Our first experiences of the environment and biodiversity usually come from our early explorations as children in our backyard and local community. It’s the beginning of our awareness of the natural world and an important step into our understanding of the world around us. The Dunedin City Council has recently presented Te Ao Turoa – The Natural World as a draft environmental strategy for the City. The proposed strategy lo sets out themes, objectives and priorities for the management of the Dunedin Environment.
I was asked to write a submission on the proposed strategy on behalf of the Otago Peninsula Community Board. Strategy documents like this one are highly aspirational, they aspire to high level objectives and priorities. There’s nothing wrong with this as it’s designed to give some direction in a very complicated issue, but the real test of these kinds of documents lies in how they are going to be implemented and funded. The other part of that test is whether the organisation that develops the strategy can ensure that it becomes part of the broader corporate culture of that organisation at all levels. This is a particularly critical aspect for its success.

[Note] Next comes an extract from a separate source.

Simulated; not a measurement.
{"material": "amorphous SiO₂/largely crystalline HfO₂ with an oxide layer of 75% Zr and 25% Gd", "family": "dipole layers between amorphous silica and largely crystalline hafnia", "design": {"dopant": "Gd", "codopant": "Zr", "share": 75}, "added_cations_1e14_per_cm2": {"Gd": 1.81, "Zr": 5.44}, "method": "Learned potentials made this structure. NEP89 quenched the two films, and PET-MAD relaxed them, and then, with every mass set to 25 u, melted the middle of the stack at 5000 K, held it at 3200 K for 4.5 ps, cooled it to 1400 K in 9 ps and then to 100 K, and relaxed it. r²SCAN in VASP at 420 eV (PAW, Γ point, dipole correction) then relaxed it for up to 12 steps, towards 0.12 eV/Å. Atoms tagged 0 stayed where the potentials put them, and those tagged 2 moved as one body. A threshold shift is the vacuum step of a blank, which is the same stack with a layer of HfO₂, less this stack's. The learned potential is poor for open 4f shells, so it melted Y in place of Gd, and only the DFT relaxation tells the two apart. There Gd is trivalent, with its 4f electrons held in the core, so their levels are left out of the gap. Our DFT code has no PAW file of Eu, Gd or Yb with 4f in the core, so VASP calculated these cells. The undoped ones are our DFT code's.", "check_against_measurements": "This method missed its check: for six elements, differences between mean shifts were 0.32 V off, where 0.25 was allowed and predicting no change gives 0.44. That supports a large change's direction, and not its size. The other quantities are unchecked. Measured with Gd alone, in other stacks: about −0.35 V from a cap of unknown dose, though +0.11 V without the gate's silicon overlayer (Caraveo-Frescas et al., Applied Physics Letters, 2012). No measured shift was compared for Zr.", "limits": "There is no silicon channel, gate metal or fixed charge, and the layer was put at the interface by hand. The potentials have no explicit long-range electrostatics. PET-MAD's energies favour large dipoles more than r²SCAN's do, so it probably exaggerates differences between layers. The slab's free faces can set its gap. The melt's height is fixed by an assumed volume for each oxide, which the added thickness mostly repeats.", "note": "This is one small glass. Its step scatters from glass to glass by 0.6 to 1.2 V, depending on the layer, so only the mean of many is a prediction. A state's shares are of its weight inside VASP's PAW spheres, and another division would give other shares.", "zero_of_the_shifts": "The blank only adds HfO₂ to HfO₂, which should shift nothing, yet its vacuum step lies 0.26 ± 0.05 V from that of the stack with no layer, for an unknown cause. So the zero of these shifts is unsure by about that much, and those from the blank were mostly more negative than the measured ones. This layer's mean shift is negative from the blank and positive from the stack with no layer, so the calculation doesn't show which way it moves a threshold.", "threshold_shift_of_all_cells_V": {"mean": -0.094, "standard_error": 0.072, "cells": 128, "mean_from_the_stack_with_no_layer": 0.171}, "r2SCAN": {"vacuum_step_hafnia_less_silica_eV": -1.508, "slab_gap_eV": 3.917, "highest_filled_state_shares": {"O": 0.93, "Si": 0.0, "Hf": 0.05, "Zr": 0.01, "Gd": 0.0}, "lowest_empty_state_shares": {"O": 0.18, "Si": 0.0, "Hf": 0.79, "Zr": 0.03, "Gd": 0.0}, "threshold_shift_V": 0.363, "largest_force_left_eV_per_angstrom": 0.103, "dopants": {"Gd": {"effective_coordination_number": 5.35, "oxygen_bond_angstrom": 2.284, "share_of_its_oxygens_on_Si": 0.18, "share_of_its_oxygens_on_Hf": 0.82}, "Zr": {"effective_coordination_number": 5.53, "oxygen_bond_angstrom": 2.098, "share_of_its_oxygens_on_Si": 0.39, "share_of_its_oxygens_on_Hf": 0.61}}, "Si_O_Si_bridges": 42, "oxygens_on_one_Si": 12, "O_O_bonds": 0}, "structure_from_the_learned_potentials": {"cell_angstrom": [10.5, 10.5, 29.0], "elements": "O O O O O O O O O Si O O Si Si O Si Si Si O O O O O O O Si O O O O O Si O O O O O O O O O O Si Si Si O Si O O O Si O O O Si Si O O Si Si Si O Si O Si Si O O Si O Si Si O Hf O O Hf Hf Hf O O Hf Hf O O O O Hf O O O O Hf Hf Hf Hf Hf O O O O Hf Hf O O O Hf O Hf O O O Hf Hf O O Hf O O Hf O Hf O O O Hf Hf O O O O O O Hf O O O O O O O O O O O Zr Gd O Gd O Zr O Zr O Zr O O O O O Zr O Zr O O O O", "tags": "01101110110101000101001000100111001000011100110111111101000100000100111121112212122111121122111111222112222212221121222222121221111122122212111111111111111111111111111", "positions_angstrom": [[2.528, 2.356, 7.698], [2.938, 8.259, 10.824], [9.782, 0.855, 10.354], [9.384, 2.866, 5.426], [9.352, 0.211, 13.153], [8.361, 2.203, 17.431], [7.129, 10.281, 12.249], [5.701, 1.542, 8.084], [4.919, 1.848, 10.654], [1.719, 8.043, 9.819], [9.777, 0.232, 5.695], [0.707, 7.026, 10.547], [1.121, 2.605, 8.472], [8.559, 9.548, 12.274], [4.651, 5.591, 5.156], [5.046, 5.304, 8.31], [5.757, 1.38, 6.471], [9.93, 9.891, 9.696], [10.267, 6.33, 7.511], [9.328, 3.099, 11.437], [6.161, 8.542, 7.813], [0.676, 4.146, 8.316], [3.636, 1.205, 16.473], [8.3, 8.687, 6.144], [2.06, 7.514, 8.296], [2.782, 2.344, 6.08], [3.682, 0.109, 11.931], [6.246, 7.569, 5.37], [6.214, 5.723, 7.278], [9.113, 9.039, 10.829], [0.988, 9.48, 9.692], [10.257, 5.885, 11.129], [2.756, 3.814, 5.392], [6.211, 10.37, 5.996], [7.312, 2.368, 9.948], [10.495, 1.789, 7.631], [9.468, 9.701, 8.15], [2.093, 6.323, 5.987], [4.251, 1.66, 5.858], [5.278, 9.021, 10.336], [1.234, 2.364, 10.049], [7.21, 7.279, 9.945], [6.706, 8.83, 6.316], [8.045, 3.649, 6.012], [4.136, 9.096, 11.517], [7.182, 4.758, 10.765], [3.29, 5.213, 5.974], [6.51, 6.586, 12.499], [6.08, 7.552, 14.972], [4.837, 6.639, 9.21], [4.42, 1.551, 12.173], [5.355, 3.951, 9.113], [3.782, 8.648, 15.441], [5.85, 9.527, 17.508], [1.117, 7.121, 7.025], [7.725, 3.309, 11.186], [1.428, 1.684, 5.431], [7.371, 4.934, 5.184], [9.78, 4.975, 8.277], [0.074, 2.025, 11.138], [6.162, 5.963, 5.673], [6.855, 2.518, 6.036], [9.676, 9.382, 6.579], [8.59, 4.231, 7.452], [10.389, 1.69, 5.999], [5.857, 7.924, 9.292], [3.717, 4.89, 7.505], [0.492, 8.458, 6.334], [4.522, 7.704, 14.366], [9.495, 5.268, 9.816], [5.77, 2.422, 9.424], [7.385, 6.282, 11.197], [3.548, 9.062, 23.844], [1.782, 4.074, 19.525], [1.928, 9.994, 18.127], [8.882, 6.338, 11.923], [1.799, 2.661, 23.414], [1.8, 7.91, 23.412], [8.124, 3.796, 16.028], [7.051, 6.621, 23.78], [9.723, 4.444, 17.504], [3.548, 5.246, 22.313], [5.3, 7.909, 23.412], [8.55, 7.693, 15.984], [2.453, 4.391, 17.693], [0.788, 2.067, 12.571], [5.207, 4.076, 18.696], [0.053, 10.496, 22.313], [0.023, 4.906, 20.151], [7.564, 5.556, 17.357], [0.047, 3.812, 23.837], [5.298, 9.376, 22.024], [1.836, 0.684, 19.64], [5.297, 9.519, 19.489], [5.96, 2.896, 20.024], [9.885, 6.312, 16.719], [6.978, 0.742, 17.044], [7.642, 0.014, 15.324], [0.05, 6.622, 23.78], [3.551, 1.372, 23.786], [1.8, 4.126, 22.022], [2.654, 10.014, 16.299], [5.056, 6.211, 19.512], [8.802, 9.38, 22.02], [1.802, 1.399, 21.832], [8.803, 6.651, 21.826], [8.799, 2.659, 23.407], [0.05, 9.064, 23.838], [9.149, 1.464, 19.274], [7.047, 3.81, 23.833], [5.296, 1.397, 21.826], [7.051, 1.37, 23.777], [8.696, 5.089, 19.201], [2.671, 5.428, 15.853], [5.299, 6.648, 21.828], [10.399, 10.422, 20.171], [5.298, 2.66, 23.407], [8.799, 4.129, 22.019], [8.805, 1.4, 21.824], [0.049, 5.245, 22.312], [1.802, 6.648, 21.829], [7.05, 10.494, 22.311], [6.738, 7.753, 19.165], [3.55, 3.813, 23.84], [9.309, 5.341, 14.928], [7.048, 5.246, 22.312], [3.55, 10.495, 22.318], [3.395, 5.168, 20.22], [2.978, 2.41, 19.307], [7.084, 10.318, 20.242], [4.181, 7.955, 19.676], [3.668, 0.036, 20.237], [1.802, 9.374, 22.02], [8.801, 7.912, 23.408], [9.044, 2.703, 14.552], [3.549, 6.621, 23.784], [0.05, 1.371, 23.784], [5.297, 4.127, 22.018], [5.627, 1.555, 18.539], [7.05, 9.062, 23.837], [7.904, 2.987, 19.777], [0.458, 2.287, 19.21], [4.171, 3.905, 15.778], [6.513, 2.386, 15.634], [4.891, 6.49, 17.493], [7.761, 6.599, 14.082], [8.716, 8.73, 19.728], [7.04, 2.999, 12.619], [9.581, 9.558, 15.105], [3.812, 6.248, 14.418], [4.016, 2.832, 17.508], [3.876, 2.979, 12.761], [5.29, 3.43, 14.183], [1.05, 10.172, 15.318], [6.518, 7.438, 17.062], [1.239, 6.77, 16.342], [0.526, 4.999, 12.199], [9.451, 6.935, 18.668], [8.7, 8.356, 13.398], [4.529, 8.365, 12.896], [0.171, 3.647, 13.64], [8.601, 10.316, 18.09], [7.521, 1.226, 13.673], [1.506, 4.199, 14.92], [6.867, 5.219, 20.218], [5.419, 1.322, 13.499], [6.789, 4.805, 14.703]]}, "structure_after_r2SCAN": {"cell_angstrom": [10.5, 10.5, 29.0], "elements": "O O O O O O O O O Si O O Si Si O Si Si Si O O O O O O O Si O O O O O Si O O O O O O O O O O Si Si Si O Si O O O Si O O O Si Si O O Si Si Si O Si O Si Si O O Si O Si Si O Hf O O Hf Hf Hf O O Hf Hf O O O O Hf O O O O Hf Hf Hf Hf Hf O O O O Hf Hf O O O Hf O Hf O O O Hf Hf O O Hf O O Hf O Hf O O O Hf Hf O O O O O O Hf O O O O O O O O O O O Zr Gd O Gd O Zr O Zr O Zr O O O O O Zr O Zr O O O O", "tags": "01101110110101000101001000100111001000011100110111111101000100000100111121112212122111121122111111222112222212221121222222121221111122122212111111111111111111111111111", "positions_angstrom": [[2.528, 2.356, 7.698], [2.942, 8.226, 10.813], [9.788, 0.833, 10.35], [9.384, 2.866, 5.426], [9.362, 0.169, 13.117], [8.369, 2.069, 17.305], [7.149, 10.206, 12.192], [5.701, 1.542, 8.084], [4.899, 1.831, 10.62], [1.722, 8.032, 9.815], [9.777, 0.232, 5.695], [0.705, 7.026, 10.554], [1.121, 2.605, 8.472], [8.588, 9.488, 12.248], [4.651, 5.591, 5.156], [5.046, 5.304, 8.31], [5.757, 1.38, 6.471], [9.946, 9.876, 9.685], [10.267, 6.33, 7.511], [9.337, 3.071, 11.415], [6.161, 8.542, 7.813], [0.676, 4.146, 8.316], [3.756, 1.151, 16.255], [8.3, 8.687, 6.144], [2.06, 7.514, 8.296], [2.782, 2.344, 6.08], [3.638, 0.088, 11.88], [6.246, 7.569, 5.37], [6.214, 5.723, 7.278], [9.151, 8.993, 10.806], [1.006, 9.475, 9.682], [10.271, 5.871, 11.123], [2.756, 3.814, 5.392], [6.211, 10.37, 5.996], [7.311, 2.336, 9.926], [10.495, 1.789, 7.631], [9.468, 9.701, 8.15], [2.093, 6.323, 5.987], [4.251, 1.66, 5.858], [5.267, 9.039, 10.29], [1.238, 2.348, 10.044], [7.219, 7.277, 9.918], [6.706, 8.83, 6.316], [8.045, 3.649, 6.012], [4.135, 9.088, 11.473], [7.213, 4.732, 10.708], [3.29, 5.213, 5.974], [6.502, 6.541, 12.443], [6.11, 7.5, 14.875], [4.844, 6.635, 9.215], [4.387, 1.52, 12.125], [5.357, 3.949, 9.108], [3.787, 8.566, 15.343], [5.894, 9.4, 17.392], [1.117, 7.121, 7.025], [7.739, 3.284, 11.152], [1.428, 1.684, 5.431], [7.371, 4.934, 5.184], [9.78, 4.975, 8.277], [0.086, 1.998, 11.133], [6.162, 5.963, 5.673], [6.855, 2.518, 6.036], [9.676, 9.382, 6.579], [8.59, 4.231, 7.452], [10.389, 1.69, 5.999], [5.858, 7.924, 9.28], [3.717, 4.89, 7.505], [0.492, 8.458, 6.334], [4.558, 7.643, 14.269], [9.504, 5.263, 9.814], [5.766, 2.419, 9.414], [7.386, 6.254, 11.145], [3.595, 8.92, 23.646], [1.817, 3.954, 19.384], [1.959, 9.976, 17.898], [8.876, 6.301, 11.905], [1.846, 2.519, 23.215], [1.846, 7.768, 23.213], [8.123, 3.693, 15.941], [7.098, 6.479, 23.582], [9.744, 4.306, 17.358], [3.595, 5.104, 22.115], [5.346, 7.767, 23.214], [8.574, 7.551, 15.91], [2.474, 4.325, 17.576], [0.798, 2.031, 12.564], [5.245, 3.966, 18.539], [0.1, 10.354, 22.114], [0.066, 4.778, 19.986], [7.582, 5.405, 17.258], [0.094, 3.67, 23.639], [5.345, 9.234, 21.826], [1.879, 0.582, 19.459], [5.318, 9.354, 19.353], [6.002, 2.792, 19.864], [9.944, 6.174, 16.577], [6.959, 0.646, 16.93], [7.605, -0.064, 15.218], [0.097, 6.48, 23.582], [3.597, 1.23, 23.588], [1.847, 3.983, 21.824], [2.71, 10.011, 16.09], [5.092, 6.079, 19.333], [8.848, 9.238, 21.822], [1.848, 1.257, 21.634], [8.849, 6.509, 21.627], [8.846, 2.517, 23.208], [0.097, 8.921, 23.639], [9.19, 1.329, 19.103], [7.093, 3.668, 23.635], [5.343, 1.255, 21.628], [7.097, 1.228, 23.578], [8.737, 4.939, 19.047], [2.74, 5.414, 15.782], [5.346, 6.506, 21.63], [10.458, 10.294, 19.988], [5.344, 2.518, 23.209], [8.845, 3.986, 21.82], [8.852, 1.258, 21.626], [0.096, 5.103, 22.113], [1.849, 6.505, 21.63], [7.096, 10.352, 22.113], [6.742, 7.603, 19.036], [3.596, 3.671, 23.641], [9.341, 5.239, 14.808], [7.095, 5.103, 22.113], [3.596, 10.353, 22.119], [3.453, 5.024, 20.054], [3.001, 2.301, 19.146], [7.125, 10.192, 20.055], [4.188, 7.806, 19.503], [3.695, -0.105, 20.054], [1.849, 9.232, 21.822], [8.847, 7.77, 23.21], [9.051, 2.614, 14.497], [3.596, 6.478, 23.585], [0.096, 1.229, 23.585], [5.344, 3.984, 21.819], [5.64, 1.462, 18.393], [7.097, 8.919, 23.638], [7.936, 2.826, 19.624], [0.481, 2.168, 19.062], [4.193, 3.886, 15.686], [6.507, 2.323, 15.565], [4.909, 6.378, 17.32], [7.798, 6.521, 13.991], [8.782, 8.584, 19.55], [7.036, 2.975, 12.574], [9.617, 9.521, 15.118], [3.847, 6.19, 14.302], [4.038, 2.753, 17.364], [3.854, 2.944, 12.727], [5.309, 3.383, 14.105], [1.11, 10.211, 15.125], [6.562, 7.327, 16.934], [1.263, 6.726, 16.215], [0.539, 4.972, 12.18], [9.491, 6.763, 18.505], [8.734, 8.307, 13.378], [4.572, 8.358, 12.832], [0.188, 3.619, 13.631], [8.657, 10.184, 17.891], [7.523, 1.163, 13.595], [1.541, 4.188, 14.889], [6.906, 5.056, 20.046], [5.422, 1.277, 13.416], [6.817, 4.748, 14.634]]}, "run_times": ["melt and quench of 2 cells with the learned potential PET-MAD, 64 runs (167 atoms): 2,199 to 8,080 s each on 4 vCPUs (AMD EPYC, Intel Xeon).", "r²SCAN relaxation in VASP, 128 runs (167 atoms): 835 to 5,429 s each on 16 vCPUs (AMD EPYC, Intel Xeon).", "HSE06 single point in VASP, 4 runs (167 atoms): 1,705 to 3,071 s each on 16 vCPUs (AMD EPYC, Intel Xeon)."]}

My submission on behalf of the Community Board dealt specifically with the effects of the strategy on the Otago Peninsula. Implementation, communication and the ability of the strategy to be assimilated into the contractual, legal and policy landscape were major themes of that submission. The other aspect of the submission was the acknowledgement of community, business and human resources in the management and conservation of the environment needs deeper consideration. This is directly relevant to the Peninsula as our landscape and environment is so highly reliant on people who act as guardians and stewards of this unique place. It’s always difficult to synthesize such a daunting topic as the environment in a few succinct pages of a submission. The scale of the topic and its complexities means that you always feel as though there’s something you’ve missed out. I imagine that the strategy process will be an evolutionary one as submissions come in from a wide range of people around the city with widely different views.